A Secret Garden Affair
Suffolk, 1981: whilst the entire country seems gripped by Royal Wedding fever, Libby, the heroine of James’s 25th novel, wants to get as far away from it as possible, for on the brink of marrying her fiancé, she has discovered him in flagrante with her best friend. Libby takes refuge with two eccentric old ladies one can imagine on screen played by Maggie Smith and Judi Dench. One is her great-aunt Bess, a former lady’s maid, and the other Elfrida, a society beauty in the 1920s but a deeply unconventional one, who eschewed marriage to build a satisfying career as a garden designer, in the footsteps of Norah Lindsay and Gertrude Jekyll. Its blurb describes the novel as a ‘love story from long ago’, referring doubtless to Elfrida’s clandestine relationship with a glamorous White Russian – for this novel is really her story, entwined with that of the loyal Bess, who being of a different social class has had to face threats of another kind. However, it could equally well refer to Libby’s emotional troubles.
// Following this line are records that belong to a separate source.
# Machine-learning estimates for possibly hypothetical materials

[ML-r²SCAN] SiGe2MoSeO9 (C2/c, monoclinic), T/K = 300: isotopically pure κph = 4 W m-1 K-1
[ML-r²SCAN] Ba2NF (Fd-3m, cubic), T/K = 300: isotopically pure κph = 1.4 W m-1 K-1
[ML-r2SCAN+rVV10] C24H8O6 (P21/c, monoclinic), T/K = 300: isotopically pure κph = 2.5 W m-1 K-1
[ML-r²SCAN] ThGeO4 (thorium germanate) (I41/amd, tetragonal): isotopically pure average lattice thermal conductivity at 300 K (r2SCAN, BTE) = 12 W m-1 K-1
[ML-r2SCAN+U] CaTi2WO8 (C2/m), at 300 K: isotopically pure κph = 5 W m-1 K-1
[ML-r²SCAN] Zn7Sn(BO3)6 (R-3, rhombohedral): isotopically pure average lattice thermal conductivity at 300 K (r2SCAN, BTE) = 4 W m-1 K-1
[ML-r2SCAN+U] CoGaAlO4 (P4122), at 300 K: isotopically pure κph = 24 W m-1 K-1
[ML-r2SCAN+rVV10] Zr2SiHg12O12 (Cc, monoclinic), T/K = 300: isotopically pure κph = 0.9 W m-1 K-1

{"formula": "Bi2MgTe4", "sg": "R-3m", "xc": "ML-r2SCAN+rVV10", "vibrational free energy (298 K) [meV/atom]": -67}
{"formula": "rubidium hexafluoroarsenate(V)", "sg": "R-3, no. 148", "xc": "ML-r2SCAN", "vibrational free energy (298 K) [meV/atom]": 13}
{"formula": "GaCrAsO6", "sg": "P42nm, no. 102", "xc": "ML-r2SCAN+U", "vibrational free energy (298 K) [meV/atom]": 62}
{"formula": "La2Ti5Si3C", "sg": "R-3m, no. 166", "xc": "ML-r2SCAN+rVV10", "vibrational free energy (298 K) [meV/atom]": 7}
{"formula": "Rb2LiSc3S6", "sg": "P-3m1, no. 164", "xc": "ML-r2SCAN+rVV10", "vibrational free energy (298 K) [meV/atom]": -7}
{"formula": "ScFeAs", "sg": "Pnma, no. 62", "xc": "ML-r2SCAN", "vibrational free energy (298 K) [meV/atom]": -6}
{"formula": "KBiCl4", "sg": "C2/c, no. 15", "xc": "ML-r2SCAN+rVV10", "vibrational free energy (298 K) [meV/atom]": -53}
{"formula": "ZrSc4N3", "sg": "Fmm2, no. 42", "xc": "ML-r2SCAN", "vibrational free energy (298 K) [meV/atom]": 34}
{"formula": "LiGdPd2O4", "sg": "P4/nmm, no. 129", "xc": "ML-r2SCAN", "vibrational free energy (298 K) [meV/atom]": 33}
{"formula": "Ba3AlO4F", "sg": "I4/mcm, no. 140", "xc": "ML-r2SCAN", "vibrational free energy (298 K) [meV/atom]": 5}
{"formula": "V5As3", "sg": "I4/mcm, no. 140", "xc": "ML-r2SCAN+rVV10", "vibrational free energy (298 K) [meV/atom]": 0}
{"formula": "ZnFeSi2O6", "sg": "C2/c, no. 15", "xc": "ML-r2SCAN+U", "vibrational free energy (298 K) [meV/atom]": 64}
{"formula": "CsAg2VO4", "sg": "F-43m, no. 216", "xc": "ML-r2SCAN+U", "vibrational free energy (298 K) [meV/atom]": -7}
{"formula": "Sr6CaHf(BO3)6", "sg": "R-3, no. 148", "xc": "ML-r2SCAN", "vibrational free energy (298 K) [meV/atom]": 58}
{"formula": "YErO3", "sg": "Pnma", "xc": "ML-r2SCAN", "vibrational free energy (298 K) [meV/atom]": 22}
{"formula": "MgGaAlO4", "sg": "I-4, no. 82", "xc": "ML-r2SCAN+rVV10", "vibrational free energy (298 K) [meV/atom]": 62}
{"formula": "ThMg4PdO8", "sg": "Cmmm", "xc": "ML-r2SCAN", "vibrational free energy (298 K) [meV/atom]": 45}
{"formula": "Sr6MgRu2O12", "sg": "C2/m, no. 12", "xc": "ML-r2SCAN", "vibrational free energy (298 K) [meV/atom]": 23}
{"formula": "K3Si(NO3)F6", "sg": "P63/mmc", "xc": "ML-r2SCAN", "vibrational free energy (298 K) [meV/atom]": 32}
{"formula": "AlTi9N12", "sg": "C2/m, no. 12", "xc": "ML-r2SCAN", "vibrational free energy (298 K) [meV/atom]": 60}
{"formula": "MnPb3Te4", "sg": "P-1", "xc": "ML-r2SCAN", "vibrational free energy (298 K) [meV/atom]": -85}
{"formula": "CdGa4O7", "sg": "C2/c", "xc": "ML-r2SCAN", "vibrational free energy (298 K) [meV/atom]": 38}
{"formula": "Y2ThO5", "sg": "Cmcm, no. 63", "xc": "ML-r2SCAN", "vibrational free energy (298 K) [meV/atom]": 26}
{"formula": "KCaF3", "sg": "Pnma", "xc": "ML-r2SCAN", "vibrational free energy (298 K) [meV/atom]": -9}
{"formula": "MnAlZr2O5N", "sg": "P31m, no. 157", "xc": "ML-r2SCAN+U", "vibrational free energy (298 K) [meV/atom]": 47}
{"formula": "RbPbTaS4", "sg": "P21/m, no. 11", "xc": "ML-r2SCAN+rVV10", "vibrational free energy (298 K) [meV/atom]": -40}
{"formula": "Fr3ZnH5", "sg": "I4/mcm, no. 140", "xc": "ML-r2SCAN", "vibrational free energy (298 K) [meV/atom]": 27}
{"formula": "strontium cyanate", "sg": "R3c, no. 161", "xc": "ML-r2SCAN", "vibrational free energy (298 K) [meV/atom]": 98}
{"formula": "ZnInAsSe", "sg": "R3m, no. 160", "xc": "ML-r2SCAN+rVV10", "vibrational free energy (298 K) [meV/atom]": -37}
{"formula": "Ca2HfWO6", "sg": "P21/c, no. 14", "xc": "ML-r2SCAN+U", "vibrational free energy (298 K) [meV/atom]": 32}
{"formula": "Mg3ZnSb2O9", "sg": "P63/mmc, no. 194", "xc": "ML-r2SCAN", "vibrational free energy (298 K) [meV/atom]": 50}
{"formula": "YTl2O4Br", "sg": "P4/mmm, no. 123", "xc": "ML-r2SCAN", "vibrational free energy (298 K) [meV/atom]": 0}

Machine-learning estimates for materials that may not exist.

## amorphous Co63Ge37 oxide
ML-r²SCAN with HSE06's shift results
remark: a learned potential made the glass; this method failed a lab check
predicted Tauc gap: 4.03 eV

## AgTaS$_{2}$ (silver tantalum sulfide) in P6$_{3}$/mmc, #194, (20-23)-oriented surface
ML-r2SCAN results
surface energy: 0.99 J/m2

## amorphous (ZnO)$_{0.628}$(GeO$_{2}$)$_{0.241}$(ZrO$_{2}$)$_{0.084}$(Ga$_{2}$O$_{3}$)$_{0.047}$
ML-r²SCAN+rVV10 results
remark: a learned potential made the glass
Young's modulus: 91 GPa

## interface of ZnSe$_{1-x}$Te$_{x}$ (x = 0.125) with In$_{0.5625}$Ga$_{0.4375}$As$_{0.25}$P$_{0.75}$ (substrate: GaAs$_{0.25}$P$_{0.75}$(110))
ML-HSE06+SOC results
remark: this method failed a lab check
electron barrier from the first layer into the second: -0.25 eV

## crystalline Hf$_{3}$NbC$_{4}$ gate electrode on hafnium silicate, interfacial oxygen 7 nm⁻²
ML-r2SCAN results
remark: a learned potential made the glass; this method failed a lab check
effective work function: 4.03 eV

## cubic lanthanum aluminate (110) covered by hexagonal lanthanum(0001)
ML-r²SCAN+rVV10 results
remark: this method failed a lab check
work of separation: 1.73 J/m²

## Ca-terminated calcium titanate (010)/palladium(111) interface
ML-r²SCAN+rVV10 results
remark: this method failed a lab check
work of separation: 1.15 J/m²

## Li2Ni3O6 in C2/m
ML-r2SCAN results
electronic permittivity: 7.06

## Ta$_{2}$VC$_{5}$ (tantalum vanadium carbide) in P6$_{3}$/mmc, #194
ML-r2SCAN results
formation energy: -0.25 eV/atom

## Er$_{2}$HfS$_{5}$ (erbium hafnium sulfide) in Pnma, #62, Mn$_\text{Hf}$ center
ML-HSE06 results
remark: further charges may be stable; 4f levels left out
transition level above valence band (0/-1): 0.41 eV

## Li2MgSiO4 in Pc, (010) surface
ML-r2SCAN results
ionization potential: 6.03 eV

## two-layer In$_{2}$Te$_{5}$
ML-r²SCAN+rVV10 results
remark: this method failed a lab check
work of separation: 0.283 J/m²

## niobium monosulfide in contact with SiGe(110)
ML-r²SCAN with HSE06 band edges results
remark: this method failed a lab check
electron barrier: 0.52 eV

## interface of PbZr$_{x}$Ti$_{1-x}$O$_{3}$ (x = 0.5) with lead metastannate (substrate: KTaO$_{3}$(001))
an ML model of a dielectric-dependent hybrid+SOC results
remark: this method failed a lab check
hole barrier from the first layer into the second: 0.46 eV

## amorphous Sb$_{7}$Te$_{50}$Se$_{43}$
ML-r²SCAN+rVV10 results
remark: a learned potential made the glass
Young's modulus: 17.5 GPa

## In$_{4}$SbP$_{3}$ in Amm2, #38
ML-r²SCAN+rVV10 results
formation energy: -0.26 eV/atom

## 1:2 ordered perovskite Nb$_{2}$MgBa$_{3}$O$_{9}$, Rh$_\text{Nb}$ center, growth conditions most conducive to defect formation
ML-r²SCAN with HSE06 band edges results
remark: further charges may be stable
formation energy with Fermi level in mid gap: -0.29 eV

## Al$_{2}$Cr$_{2}$RhF$_{13}$ (aluminum chromium rhodium fluoride) in R32, #155
ML-HSE06 results
predicted band gap: 3.64 eV

## interface of In$_{0.1875}$Al$_{0.25}$Ga$_{0.5625}$As with Al$_{0.6875}$Ga$_{0.3125}$As$_{0.6875}$Sb$_{0.3125}$ (substrate: GaAs(001))
ML-HSE06+SOC results
remark: this method failed a lab check
electron barrier from the first layer into the second: 0.13 eV

## BiSb$_{2}$Te$_{3}$(010) surface in Immm, #71
ML-r2SCAN results
work function: 4.26 eV

## amorphous (SiO$_{2}$)$_{0.684}$(K$_{2}$O)$_{0.243}$(B$_{2}$O$_{3}$)$_{0.072}$
ML-r2SCAN results
remark: a learned potential made the glass
static dielectric constant: 5.68

## Dy2Ni6Sn2P3 in P-1
ML-r²SCAN, quasi-harmonic to first order results
mean linear thermal expansion at 300 K by r2SCAN: 12.9 10⁻⁶/K

## amorphous (MgO)$_{0.764}$(Ta$_{2}$O$_{5}$)$_{0.124}$(SiO$_{2}$)$_{0.112}$
ML-r2SCAN results
remark: a learned potential made the glass
formation energy: -2.93 eV/atom

## amorphous (WO$_{3}$)$_{0.519}$(ZrO$_{2}$)$_{0.4}$(Li$_{2}$O)$_{0.081}$
ML-r2SCAN results
remark: a learned potential made the glass
static dielectric constant: 13.8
Approximate values from a learned model for materials that may not exist

Formula	Space group	Functional	me* [m₀]
ScSbO3	C2/c, monoclinic	ML-DFT-r2SCAN	0.79
TaO2(OH)	P1, triclinic	ML-DFT-r2SCAN	0.94
B3O3F3	R-3c, rhombohedral	ML-r2SCAN+rVV10	0.68
Nd2GaNbO7	I41md, tetragonal	ML-DFT-r2SCAN	1.55
La3AlTe6	Pmmm, orthorhombic	ML-r2SCAN+rVV10	0.52
AgTiO(AsO4)	P-1, triclinic	ML-DFT-r2SCAN	2.08
Ta2HgF12	R3m, rhombohedral	ML-r2SCAN+rVV10	1.22
TlCrNpO6(OH)·H2O	P21/c, monoclinic	ML-DFT-r2SCAN	9.4
CuAlGeTe4	I-4, tetragonal	ML-r2SCAN+rVV10	0.41
Na8MgZn3Ge6Se20	Pm, monoclinic	ML-r2SCAN+rVV10	0.45
YWN3	C2/c, monoclinic	ML-r2SCAN, without spin-orbit coupling, over all directions	1.79
Na3Pb2PaTe6	C2/m	ML-r2SCAN+rVV10	20.4
CsRbMgPb	P21/m, monoclinic	ML-DFT-r2SCAN	0.210
CsLiWO4	Cc	ML-DFT-r2SCAN	1.50
BaLa5Cr5TiO18	P3, trigonal	ML-r2SCAN+U	4.7
K6F4O	Pc	ML-DFT-r2SCAN	0.56
SrAlSN	Pca21, orthorhombic	ML-DFT-r2SCAN	0.49
Ag2MgGeO4	I-4	ML-HSE06 with spin-orbit coupling where it matters	0.33
KBiTiTe4	P2/c, monoclinic	ML-r2SCAN+rVV10	1.26
NaNi3(SO4)2(OH)6	C2/c	ML-r2SCAN+U	20.4
TiRuAl2	F-43m, cubic	ML-DFT-r2SCAN	0.76
FrCuHfF7	Cmcm	ML-DFT-r2SCAN	13.5
RbClBrF	R3m, rhombohedral	ML-r2SCAN+rVV10	1.02
Rb8(H6TeO6)(P8O24)·2H2O	P-1, triclinic	ML-DFT-r2SCAN	1.59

Values estimated by a neural network for known or invented materials (not first-principles results)

With ML-DFT-r2SCAN, we obtain for amorphous Ta50Al45Sc5 oxide (remark: a learned potential made the glass) a static k value of 13.1. With ML-DFT-r2SCAN, we obtain for a-Sn0.35Ta0.28Si0.2Ba0.17Ox (remark: a learned potential made the glass) a static k value of 12.7. With ML-DFT-r2SCAN, we obtain for a-Al0.39Sn0.34P0.16Ga0.11Ox (remark: a learned potential made the glass) a static k value of 9.8. Calculations on amorphous Pb51Ge49 oxide with ML-DFT-r2SCAN (remark: a learned potential made the glass) yield a static k value of 14.8. With ML-DFT-r2SCAN, we obtain for amorphous silicon aluminum oxynitride (Si0.77Al0.23O1.694N0.127) (remark: a learned potential made the glass) a static k value of 4.70. Calculations on a-Hf0.66Si0.28Mg0.06Ox with ML-DFT-r2SCAN (remark: a learned potential made the glass) yield a static k value of 13.2. With ML-DFT-r2SCAN, we obtain for a-Hf0.58Ti0.26Y0.16Ox (remark: a learned potential made the glass) a static k value of 21.3. With ML-DFT-r2SCAN, we obtain for a-Si0.45La0.28Y0.27Ox (remark: a learned potential made the glass) a static k value of 13.5. Calculations on a-Mg0.58Nb0.42Ox with ML-DFT-r2SCAN (remark: a learned potential made the glass) yield a static k value of 16.9. With ML-DFT-r2SCAN, we obtain for a-Si0.79Na0.21Ox (remark: a learned potential made the glass) a static k value of 4.85. Calculations on amorphous Sn44Zn37In19 oxide with ML-DFT-r2SCAN (remark: a learned potential made the glass) yield a static k value of 15.0. Calculations on a-Se0.49Ag0.26Al0.25 with ML-DFT-r2SCAN (remark: a learned potential made the glass) yield a static k value of 12.3. With ML-DFT-r2SCAN, we obtain for a-Ti0.59Y0.41Ox (remark: a learned potential made the glass) a static k value of 24.8. Calculations on amorphous Mo48Al34Si18 oxynitride with 35% N with ML-DFT-r2SCAN (remark: a learned potential made the glass) yield a static k value of 13.8. With ML-DFT-r2SCAN, we obtain for amorphous Si53H39N8 at 2.503 g/cm³ (remark: a learned potential made the glass) a static k value of 13.7. With ML-DFT-r2SCAN, we obtain for amorphous Si84La16 oxynitride with 67% N (remark: a learned potential made the glass) a static k value of 10.8. Calculations on a-Ge0.31As0.26Se0.23Te0.2 with ML-DFT-r2SCAN (remark: a learned potential made the glass) yield a static k value of 17.3. With ML-DFT-r2SCAN, we obtain for a-Se0.74Hf0.26 (remark: a learned potential made the glass) a static k value of 15.8. Calculations on a-Zr0.46Nb0.33Ta0.14Al0.07Ox with ML-DFT-r2SCAN (remark: a learned potential made the glass) yield a static k value of 21.3. With ML-DFT-r2SCAN, we obtain for amorphous Ge30Se57S13 (remark: a learned potential made the glass) a static k value of 7.38. With ML-DFT-r2SCAN, we obtain for a-B0.49N0.3C0.21 (density 2.341 g/cm³) (remark: a learned potential made the glass) a static k value of 8.5. Calculations on amorphous Si52Al31Hf17 oxide with ML-DFT-r2SCAN (remark: a learned potential made the glass) yield a static k value of 6.59. With ML-DFT-r2SCAN, we obtain for amorphous Co52Si48 oxynitride with 31% N (remark: a learned potential made the glass) a static k value of 9.1. Calculations on a-Hf0.48Al0.22Sc0.2Mg0.1Ox with ML-DFT-r2SCAN (remark: a learned potential made the glass) yield a static k value of 16.6.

‘Only’ forty years or so have passed since the doomed wedding of Charles and Di, but the past is indeed a foreign country. Libby’s mother urges her to take back her fiancé, on the principle that male infidelity should be overlooked because the man was a catch and a better one mightn’t be found. The fiancé himself is a pitch-perfect portrait of the thrusting 1980s City male. A Secret Garden Affair is an immensely enjoyable novel – feel-good is also an accurate description – the tension maintained through its switching from past to nearer present. It is also a paean to the healing power of a beloved garden.